In Equal Opportunity Equal Employment Opportunity Commission v. Downhole Technology LLC, Kenneth Echols, an African-American employee, reported that white coworkers wore white hoods similar to those used by the Ku Klux Klan to intimidate him. After the report, Echols later reported that those same employees physically and verbally threatened him.

The EEOC alleged that, instead of addressing the reported incidents, Downhole asked Echols to sign an agreement stating that he had not been harassed because of his race and that Downhole had adequately addressed his concerns. When Echols refused, Downhole terminated him despite a prior unblemished employment record.

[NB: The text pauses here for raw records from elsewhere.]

(100)-(2×1) Si0.5Ge0.5 with one F on each dimer atom, etch step (*Si)2GeF2 + F2(g) → (*Si)GeF3 + *SiF (F2 breaking the Ge-Si back bond; once the site has reacted with 1 F2), site with one Ge atom initially bonded to two F (1.72, 1.77 Å) and two Si (2.39, 2.40 Å), 1.22 nm² surface cell | r2SCAN+rVV10 (remark: not checked against measurements; one random arrangement of the alloy) | reaction energy (from the separated reactants to the product) -6.64 eV | reaction energy (from the separated reactants to the product, at the best site found) -6.91 eV
Al(CH3)3Br* + MoO2Br* → Al(CH3)2Br* + MoO2(CH3)Br* on Mo(321) | rev-vdW-DF2 (remark: this method puts whole depositions too far uphill) | reaction energy (each species adsorbed separately) -0.85 eV
the reaction TiCl3* → TiCl2* + Cl* on Si/Ti-terminated C54-TiSi2(131) (axes a < b < c) | rev-vdW-DF2 (remark: this method puts whole depositions too far uphill) | reaction energy (each species adsorbed separately) -0.17 eV
CH2CCCHCHCH* → CH2CCCHCHC* + H* on Al/Ir-terminated IrAl(110) | RPBE//rev-vdW-DF2 (remark: not checked against measurements) | reaction energy (each species adsorbed separately) 0.11 eV
amorphous Al2O3 with 7.2 OH per nm², reaction O-[C5H15N2Si]* + MoO2Cl2 → O-MoO2Cl* + [C5H15N2Si]Cl at a full inhibitor layer of tris(dimethylamino)(methyl)silane (bound by SiMe(NMe2)3 + H* → SiC5H15N2* + C2H7N; 1.8 per nm²), less one molecule per cell,, 1.11 nm² cell | rev-vdW-DF2//r2SCAN+rVV10 (remark: not checked against measurements; one patch of a glass that a learned potential made; the slab has a lower form) | reaction energy (from the separated reactants to the adsorbed products) -0.36 eV | reaction energy (from the separated reactants to the separated products) 0.31 eV
the reaction TiF* → Ti* + F* on Si/Ti-terminated Ti5Si3(0001) | rev-vdW-DF2 (remark: this method puts whole depositions too far uphill; the program warned about an electronic state) | reaction energy (each species adsorbed separately) -0.30 eV
glassy Si3N4, reaction Si-N + H2 → Si-H + H-N of one molecule with one Si-N bond, 3 typical bonds, averaged | rev-vdW-DF2 on r2SCAN+rVV10 geometries (remark: the same calculation in r2SCAN+rVV10 missed its lab check on reaction energies; a learned potential made the glass; many such bonds gave no path; at some sites the attacked bond doesn't fully break) | reaction energy (from the free gas and the empty glass, negative if favourable) 1.25 eV
amorphous Ta2O5 with 4.7×10¹⁴ OH/cm², reaction Ru(tmm)(CO)3 → Ru(tmm)(CO)2* + CO (Ru(tmm)(CO)3 = tricarbonyl(trimethylenemethane)ruthenium) at a full inhibitor layer of ethanol (bound by EtOH + OH* → C2H5O* + H2O; 4.7 per nm²), less one molecule per cell,, surface cell area 1.27 nm² | rev-vdW-DF2//r2SCAN+rVV10 (remark: not checked against measurements; one patch of a glass that a learned potential made; the slab has a lower form) | reaction energy (from the separated reactants to the adsorbed products) 1.41 eV | reaction energy (from the separated reactants to the separated products) 1.54 eV
glassy ZrSiO4, reaction Zr-O + H2O → Zr-OH + H-O of one molecule with one Zr-O bond, one bond selected for low product energy, r = 2.02 Å, CN(attacked Zr) = 6 O, CN(leaving O) = 3 Zr, angles to the bond at the leaving atom 92° and 159° | PBE0-D3(BJ) on r2SCAN+rVV10 geometries (remark: the same calculation in r2SCAN+rVV10 missed its lab check on reaction energies; a learned potential made the glass; other bonds change too; the search is unsure in glasses with a metal; the attacked bond doesn't fully break) | reaction energy (from the free gas and the empty glass, negative if favourable) -1.47 eV
reaction CoCp(CO)* → Co(Cp)* + CO* on Co/Si-terminated CoSi(100) | rev-vdW-DF2 (remark: this method puts whole depositions too far uphill) | reaction energy (each species adsorbed separately) -0.64 eV
SiOCH model surface of methylated a-SiO2 (2.8 Si-CH3/nm², 1.4 OH/nm²), reaction O-H* + HfCp(OMe)3 → O-Hf(OMe)3* + CpH (HfCp(OMe)3 = (cyclopentadienyl)trimethoxohafnium), surface cell area 1.45 nm² | optB88-vdW//r2SCAN+rVV10 (remark: not checked against measurements; one patch of a glass that a learned potential made; the slab may have a lower form) | reaction energy (from the separated reactants to the adsorbed products) -0.95 eV | reaction energy (from the separated reactants to the separated products) -0.52 eV | reaction energy (from the separated reactants to the separated products, with the surface annealed) -0.93 eV | desorption energy of the gaseous product 0.43 eV
reaction Al(C2H5)* → Al* + C2H5* on Al-terminated θ-CuAl2(001) | RPBE//rev-vdW-DF2 (remark: this method puts whole depositions too far uphill) | reaction energy (each species adsorbed separately) -0.16 eV
Ta–ligand bond scission (Ta(HN(CH3)2)(NH)* → Ta(NH)* + HN(CH3)2*) on the N termination of ε-TaN(10-11) | rev-vdW-DF2 (remark: this method puts whole depositions too far uphill) | reaction energy (each species adsorbed separately) -0.22 eV
the reaction Al(CH3)2Cl2* + RuCl(CO)3* → Ru(CH3)Cl(CO)3* + Al(CH3)Cl2* on Al-terminated RuAl(100) | rev-vdW-DF2 (remark: this method puts whole depositions too far uphill) | reaction energy (each species adsorbed separately) 0.75 eV
Cu2O(100) with 5.6 bridging OH per nm² (a model of copper's native oxide), reaction O-H* + MoCl5 → O-MoCl4* + HCl at a full inhibitor layer of acetic acid (bound by AcOH + OH* → C2H3O2* + H2O; 5.6 per nm²), less one molecule per cell,, 1.43 nm² cell | rev-vdW-DF2//r2SCAN+rVV10 (remark: not checked against measurements; the separated products may be too high) | reaction energy (from the separated reactants to the separated products) -0.52 eV
CHNCH* dissociation into HCN* and CH* on the Al/Co-terminated CoAl(110) surface | RPBE//rev-vdW-DF2 (remark: not checked against measurements) | reaction energy (each species adsorbed separately) -1.33 eV
clean silicon (001) 2×1 surface under an equibiaxial in-plane strain of −3.0%, reaction In (adatom) + Si (top layer) → In (top layer) + Si (adatom) (an adatom's exchange into the top layer), 2.22 nm² supercell | rev-vdW-DF2//r2SCAN+rVV10 (remark: not checked against measurements; its electronic state is in doubt) | reaction energy (to the product, at the best site found) 0.93 eV
WOF3* → WOF2* + F* on the Si-terminated tetragonal WSi2(112) surface | RPBE//rev-vdW-DF2 (remark: this method puts whole depositions too far uphill) | reaction energy (each species adsorbed separately) -0.44 eV
amorphous La2Si2O7, reaction Si-O + H2O → Si-OH + H-O of one molecule with one Si-O bond, mean over 3 typical bonds | r2SCAN+rVV10 (remark: this method missed its lab check on reaction energies; a learned potential made the glass; the search is unsure in glasses with a metal; at some sites the attacked bond doesn't fully break) | reaction energy (from the free gas and the empty glass, negative if favourable) 0.28 eV
AlH2F* → AlHF* + H* on Al/Rh-terminated RhAl(110) | optB88-vdW//rev-vdW-DF2 (remark: this method puts whole depositions too far uphill; a bond is so stretched that an adsorbate may be little more than its pieces) | reaction energy (each species adsorbed separately) -0.16 eV
MoO(NH3)(OH)* rearrangement to MoO(H2O)(NH2)* over Mo/N-terminated β-Mo2N(001) | rev-vdW-DF2 (remark: this method puts whole depositions too far uphill) | reaction energy (each species adsorbed separately) 0.44 eV
Si(100)-(2×1), with one H on each dimer atom, reaction Si-H* + SiH3Cl → Si-SiH2Cl* + H2, 1.18 nm² cell | r2SCAN+rVV10 (remark: not checked against measurements) | reaction energy (from the separated reactants to the adsorbed products) -0.27 eV | reaction energy (from the separated reactants to the separated products) -0.22 eV | desorption energy of the gaseous product 0.05 eV
the reaction cyclo[C(C)CCCHCHCH]* → CCCHCHCHCC* on Ru(10-15) | r2SCAN+rVV10//rev-vdW-DF2 (remark: not checked against measurements) | reaction energy (each species adsorbed separately) 0.17 eV
the reaction Hf(NH2)Cl* → HfCl* + NH2* on Hf/N-terminated HfN(100) | rev-vdW-DF2 (remark: this method puts whole depositions too far uphill; the program warned about an electronic state) | reaction energy (each species adsorbed separately) 1.48 eV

The EEOC filed suit against Downhole alleging violations of Title VII. Shortly after the lawsuit was filed and after extensive negotiations, the EEOC and the company resolved the claim which led to a two-year consent decree. Under that decree, Downhole Technology must:

  • Pay Echols $120,000 in monetary relief;
  • Give Echols a job recommendation by a senior level manager;
  • Not discuss, mention, or allude to Echols’ charge of discrimination;
  • Exclude any information regarding the charge of discrimination from Echols’ personnel file;
  • Designate and train a liaison to conduct annual training on employees’ rights under Title VII and avoiding unlawful discrimination in the workplace;
  • Adopt an anti-discrimination policy that meets minimum requirements as set out in the decree; and
  • Maintain a toll-free telephone number for employees to report any alleged discrimination.

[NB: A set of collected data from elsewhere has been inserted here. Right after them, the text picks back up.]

DFT results

crystal  space group  case  theory  remark  result
tetragonal diplatinum silicide  I4/mmm, No. 139  platinum atoms randomly occupying silicon lattice sites, c = 6.1/100 per lattice site, or 18% relative to Si sites only  DFT-PBEsol  even the perfect host changes shape in PBEsol, so it may not keep this structure; a cell changed shape, which a film might not allow  typical spacing from one silicon atom to the closest other silicon atom 3.93 Å; typical nearest-neighbor distance from Si to Pt 2.39 Å; typical spacing from one platinum atom to the closest other platinum atom 2.67 Å
monoclinic (P21/c) Hf0.5Zr0.5O2 with Er on 18.8% of the cation sites and compensating vacancies on 4.69% of the O sites  -  stress-free, one quasi-random Hf13Zr13Er6O61 cell  r²SCAN+rVV10  not checked against measurements  ⟨ε_∞⟩ 4.52
non-crystalline InGaZnO4  -  O atom (bonded to 1 In, 2 Ga and 1 Zn at 1.87 to 2.26 Å), defect-free, melt-quenched sample 5  DFT (r2SCAN)  such values missed their lab check; a learned potential made the glass; the sign means little, as η is near 1  C_Q (e²qQ/h) of ¹⁷O 2.06 MHz; EFG tensor asymmetry 0.96
OH-terminated α-quartz SiO2(0001) with 9.7 OH nm⁻² as geminal silanols  -  B atom (bonded to 3 F, and to O of the surface) of intact adsorbed BF3, adsorption density 0.70 nm⁻²  r²SCAN ΔSCF on r²SCAN+rVV10 geometries  not checked against measurements  shift in B 1s core ionisation energy relative to boron attached to 3 F in BF3 gas -2.62 eV; B 1s binding-energy shift excluding final-state relaxation, relative to B coordinated to 3 F in gaseous BF3 -0.86 eV; B 1s core-level shift minus its initial-state part, relative to B bonded to 3 F in gas-phase BF3 -1.76 eV
sapphire (alumina)  -  O_{i}-C_{Al} associate, charge -3, atom: Al with 5 O at 1.76 to 2.27 Å and 1 C at 1.86 Å, 1.9 Å from the defect  PBEsol ΔSCF on r²SCAN geometries  such values missed their lab check, which had only other elements  Al 2p binding energy shift with respect to the pristine bulk -1.95 eV
clean Ru(0001)  -  ordered monolayer of the phosphonic acid C11H25O3P (R-PO(OH)2 → RPO3H* + ½ H2, R = undecyl)  rev-vdW-DF2  this kind of calculation missed its lab check  grafting density giving the lowest per-molecule energy (of 3.17, 3.97 and 4.54) 4.54 molecules/nm²
neutral C atom interacting with a neutral Ni atom in vacuum  -  pair potential normalized to the Coulomb repulsion of the bare nuclei, lowest electronic state obtained  scalar-relativistic r²SCAN  not checked against measurements  V(r)/[Z₁Z₂e²/(4πε₀r)] at a separation of 0.35 Å 0.137; V(r)/[Z₁Z₂e²/(4πε₀r)] at a separation of 0.4 Å 0.112; V(r)/[Z₁Z₂e²/(4πε₀r)] at a separation of 0.45 Å 0.0908; V(r)/[Z₁Z₂e²/(4πε₀r)] at a separation of 0.5 Å 0.0727; V(r)/[Z₁Z₂e²/(4πε₀r)] at a separation of 0.6 Å 0.0446; V(r)/[Z₁Z₂e²/(4πε₀r)] at a separation of 0.7 Å 0.0271
AlN(0001), with NH2 on three in four of the top Al atoms and NH3 on the rest  -  reaction N-H* + Ru(EtCp)(NC4H4) → N-Ru(NC4H4)* + EtCpH (Ru(EtCp)(NC4H4) = (ethylcyclopentadienyl)(pyrrolyl)ruthenium), 1.00 nm² cell, gas at 10 Pa  transition-state theory on r²SCAN+rVV10  this method missed its lab check on sticking probabilities; a higher saddle may lie on the way; a lower path may exist; crowded by its periodic images; the polar slab has an unscreened field; with estimated vibrations  log10 of the prefactor of the reaction from the adsorbed state in s⁻¹ at 250 °C 13.6; base-10 logarithm of the unimolecular rate constant from the adsorbed state in s⁻¹ at 250 °C -10.7
amorphous oxide of In and Ga in the atomic ratio 2:1  -  O atom (bonded to 2 In and 1 Ga at 1.84 to 2.24 Å), defect-free, melt-quenched sample 1  HSE06 on r²SCAN geometries  such values missed their lab check; a learned potential made the glass  C_Q (e²qQ/h) of ¹⁷O 4.61 MHz
delta-NbNi3  -  relaxed using the r2SCAN functional, a the shortest axis and b the longest  r²SCAN + Boltzmann transport with a constant mean free path  not checked against measurements  transverse orbital magnetoresistance ratio averaged over three axes for field times mean free path of 100 T nm 1.0 %; transverse orbital magnetoresistance ratio averaged over three axes for field times mean free path of 1000 T nm 33 %; three-axis-averaged longitudinal orbital magnetoresistance at Bλ = 100 T·nm 0.43 %; three-axis-averaged longitudinal orbital magnetoresistance at Bλ = 1000 T·nm 11 %
hydroxylated w-ZnO(0001) with a bridging OH coverage of 5.6 nm⁻²  -  surface O atom (bonded to H and 2 Zn; accepting an H bond from O, donating an H bond to O; 0.2 Å above the adsorbate-free surface's top heavy atom) beside the adsorbed product of the step O-ZnEt* + O3 → O-Zn(CH2CH2-OOOH)* (earlier: ZnEt2 binds at O-H and loses Et as C2H6), adsorption density 0.92 nm⁻²  PBEsol ΔSCF on r²SCAN+rVV10 geometries  its lab check passed, but had no case like this; the slab has an unscreened polarization field; the slab's own field lowers the top's lines by roughly 0.2 eV against the substrate's; the product may have lower forms  BE(O 1s) relative to E_vac of the surface prior to adsorption (single-line experimental calibration) 534.69 eV; O 1s chemical shift referenced to the substrate's own O 1s line 1.17 eV
amorphous oxide of In and Ga in the atomic ratio 3:1  -  Ga atom (bonded to 4 O; 3.82 Å from the defect) at an O vacancy (charge 0; the missing O was bonded to 2 In and 1 Ga; nearest metals Ga at 1.6 Å, In at 2.2 Å, In at 2.6 Å, Ga at 3.0 Å and In at 3.6 Å)  HSE06 on r²SCAN geometries  such values missed their lab check; a learned potential made the glass; the sign means little, as η is near 1  quadrupole interaction constant C_Q of the ⁷¹Ga nucleus -11.3 MHz
NiAl  Pm-3m  free-standing 1.49 nm diameter [111] nanowire, 74 atoms per repeat, as Al37Ni37, 300 K, current along the wire  RPBE on rescaled r²SCAN geometries  not checked against measurements  ballistic Landauer conductance 21.5 G₀; ballistic conductance per unit cross-sectional area 0.916 ×10¹⁵ S/m²; area-normalized ballistic conductance relative to bulk 0.876; (σ/τ)/(σ/τ)_bulk at equal constant τ 0.612
β-Si3N4(0001) with 6.0 NH2 and 6.0 NH per nm²  -  reaction N-MoF5* + NH3 → N-MoF4(NH2)* + HF (co-reactant's ligand exchange; following N-H* + MoF6 → N-MoF5* + HF; the grafted Mo is bonded to one N of the surface; one surface proton has also moved), 1.50 nm² cell  transition-state theory on ωB97M-V//r²SCAN+rVV10  r2SCAN+rVV10 missed its lab check on barriers; the products lie above the transition state; the saddle may be that of another motion  log10(k/s⁻¹) from the adsorbed state at 300 °C 3.9; log10(k/s⁻¹) from the adsorbed state at 400 °C 4.8
neutral Br atom interacting with a neutral Cs atom in vacuum  -  for the lowest-energy unrestricted determinant found  scalar-relativistic ωB97M-V  unlike r2SCAN's  net number of unpaired electrons at 1.4 Å 0.00
Y-doped tetragonal (P42/nmc) HfO2 with Y on 6.25% of cation sites and compensating vacancies on 1.56% of O sites  -  ε_xx = ε_yy = -3% referred to the polar phase's (111) plane, this phase's own lowest-energy orientation, one SQS realization, Hf30Y2O63  DFT (LDA)  the same calculation in r2SCAN+rVV10 missed its lab check; the tetragonal cell is distorted, and is tetragonal only on average  average low-frequency dielectric constant at constant strain 23.6; zero-frequency out-of-plane permittivity, strain-clamped, with the fourfold axis roughly 55° from the film normal 25.1; lowest principal static dielectric constant at constant strain 16.7; intermediate principal static dielectric constant at constant strain 24.9; ε_max^S (static, largest principal value) 29.1
Cl-terminated Si(100)-(2×1) (one Cl per dimer atom)  -  one impact of a neutral 5 eV Cl atom, incident along the normal, aimed at a point 0.1 Å from the highest Si atom, on a line that passes 0.75 Å from Cl 1.9 Å above the top and 0.10 Å from Si at the top, slab at 0 K, depths below the host's highest atom, negative above it  r²SCAN molecular dynamics  one trajectory, not a mean  E_kin,slab(t = 88.4 fs) 3.13 eV; E_kin,slab(t = 129.9 fs) 1.57 eV; E_kin,slab(t = 171.9 fs) 1.66 eV; E_kin,slab(t = 213.7 fs) 2.78 eV; E_kin,slab(t = 285.3 fs) 2.83 eV; E_kin,slab(t = 324.3 fs) 1.82 eV
osbornite (titanium nitride)  -  V_{N}  RPBE  not checked against measurements  diagonal component of the isotropic elastic dipole tensor, P_11 = P_22 = P_33 (positive for lattice expansion) -0.5 eV
α-PbO2 phase of TiO2 with 1 tellurium in place of titanium per 8 formula units  -  fully relaxed, space group P1  HSE06 on r²SCAN+rVV10 geometries  not checked against measurements; the α-PbO2-type cell's phonons weren't tested  calculated VBM–CBM gap 2.49 eV
cubic copper  Fm-3m, No. 225  suspended (110)-oriented film, 2.28 nm in thickness,, 18 monolayers  PBEsol on rescaled r²SCAN geometries  not checked against measurements  excess energy with respect to bulk at 0 K 0.117 eV atom⁻¹; (E − E_bulk)/A at 0 K (A the nominal surface area) 1.87 J/m²
aqueous species Si(CH3)3–OCH2CH3  -  before reaction begins at the bond denoted by the dash  ωB97M-V/SMD//B3LYP-D4  -  bond order (Wiberg) of the Si–O linkage to the departing fragment 0.72; charge of the central Si in Knizia's intrinsic atomic orbital scheme 1.59 e; partial charge on the leaving oxygen from intrinsic atomic orbital analysis -0.76 e; highest occupied orbital eigenvalue ε_H -9.865 eV; LUMO level (possibly a diffuse orbital) 1.121 eV
gas-phase reaction SiCl(CH3)3 + Si(OCH3)(OSiH3)3 → Si(CH3)3(OSi(OSiH3)3) + CH3Cl  -  second reactant: a molecular model of a methoxy group; surface modeled: silica  ωB97M-V//ωB97X-D3(BJ)  not checked against measurements  molar reaction enthalpy Δ_rH at T = 298 K -42.5 kJ/mol; ΔG_r at 1 bar and 100 °C -30.6 kJ/mol; ΔG_r at 1 bar and 200 °C -27.2 kJ/mol; ΔG_r at 1 bar and 300 °C -23.7 kJ/mol; ΔG_r at 1 bar and 400 °C -20.2 kJ/mol
amorphous oxide of Ga and Zn in the atomic ratio 5:1  -  O atom (neighbours Ga at 1.83 Å (which has 4 O), Ga at 1.89 Å (3 O), Ga at 1.94 Å (5 O); 2.97 Å from the defect) at an O vacancy (charge +1; the missing O was bonded to 3 Ga; nearest metals Ga at 1.8 Å, Ga at 1.9 Å, Ga at 2.5 Å, Zn at 3.1 Å and Ga at 3.4 Å)  HSE06 on r²SCAN geometries  a learned potential made the glass; this form is never the stable one in HSE06  integrated s spin density within the atom's PAW sphere 0.008 electrons; p-orbital spin population in the atom's PAW sphere 0.046 electrons
neutral Ar atom interacting with a neutral Ca atom in vacuum  -  lowest potential curve found, separated-atom asymptote set to zero  scalar-relativistic LDA  not checked against measurements  interatomic potential at 1.1 Å 63.33 eV; interatomic potential at 1.2 Å 45.21 eV; interatomic potential at 1.3 Å 32.00 eV; interatomic potential at 1.4 Å 22.70 eV; interatomic potential at 1.5 Å 16.01 eV; interatomic potential at 1.6 Å 11.17 eV
a regular Al-O bond near the interface of Al2O3 on As-terminated In0.5Ga0.5As(001)  -  1.0 Å into the amorphous Al2O3 from interface 1, the upper As-terminated (001) face of In0.5Ga0.5As against Al2O3, total charge 0, reaction: Al-O + H2O → Al-OH + H-O  DFT (r2SCAN)  one path at one site in one model; the bonds that change differ from those named; not checked against measurements  reverse activation energy 2.72 eV
SH⁻ + LaCl2 fragmentation channel in DEA to gaseous LaCl2(SH)  -  -  r²SCAN-D4//ωB97X-D3(BJ)  not checked against measurements  0 K thermochemical limit for the reaction 1.69 eV
o-HfO2 (Pca2₁, polar) with 3.12% of O sites vacant and uncompensated  -  lattice-matched to the (111) plane of the polar phase at -2% biaxial strain, in its own lowest-energy orientation, Hf32O62 supercell  r²SCAN+rVV10  -  cell volume normalized per cation site 32.13 Å³; mean in-plane stress (tensile positive) -8.9 GPa
SiI3 adspecies on the Si termination of NiSi2(111)  -  -  r²SCAN+rVV10//rev-vdW-DF2  the same calculation in rev-vdW-DF2 missed its lab check; some starts fell apart, so it may be short-lived  formation energy relative to HI(g), SiH4(g) and H2(g) -3.50 eV
decomposition of adsorbed Al(acac) to adsorbed Al and adsorbed acac on the (0001) surface of cobalt  -  acac: acetylacetonate  optB88-vdW//rev-vdW-DF2  this method puts whole depositions too far uphill  reaction energy at infinite separation of the adsorbed species 1.45 eV
the gas-phase reaction Sc(guan)3 → Sc(guan)2 + guan  -  guan: N,N'-diisopropyl-2-dimethylamidoguanidinato  ωB97M(2)//PBE0-D3(BJ)  not checked against measurements; the functionals disagree widely  reaction enthalpy for bond cleavage at 298 K 482.1 kJ/mol
SiHCH2CHCH2* → SiCH2CHCH2* + H* step on the Si-terminated PtSi(011) slab (axes b < a < c)  -  -  rev-vdW-DF2  -  d_TS(Si-H), breaking bond 1.73 Å; TS imaginary mode frequency with a frozen slab (absolute value) 202 cm⁻¹; total net Bader charge of the adsorbed species in the TS geometry -0.79 e; zero-point energy correction to the forward activation energy -0.09 eV
the aqueous cleavage of the Si-O bond of Si(CH3)3-OSi(OH)3 (a cluster model of a silylated oxide or low-k film) by NH2OH (by its O)  -  3 further explicit waters, etchant at 1 mol/L, direct path with no adduct  ωB97M-V/SMD//B3LYP-D4  this method missed its lab check  reactant complex (RC) electronic energy relative to infinitely separated reactants -51.9 kJ/mol; electronic energy of the transition state relative to the separated reactants (Si-O forms and Si-O breaks) 59.5 kJ/mol; electronic energy change from the isolated reactants to the product complex -28.0 kJ/mol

Obviously, we don’t know what exactly happened in this case—only what the plaintiff and the EEOC alleged. However, as reported in the complaint, this case is a cautionary tale about how NOT to conclude a harassment investigation. Although, an employer has the right to ask for a waiver of past employment claims in exchange for severance payments when the relationship is ending, the significant fact here is that the employee would have continued to be employed with his complaints of harassment allegedly unaddressed to his satisfaction. Even under these alleged facts, Downhole could have just agreed to disagree with Mr. Echols—who could have then filed his harassment complaint while he continued as an employee. Downhole could then have defended the harassment complaint based on its investigation and the fact that it had stopped the conduct as soon as it was brought to its attention. Significantly, it may have been able to avoid the retaliation claim.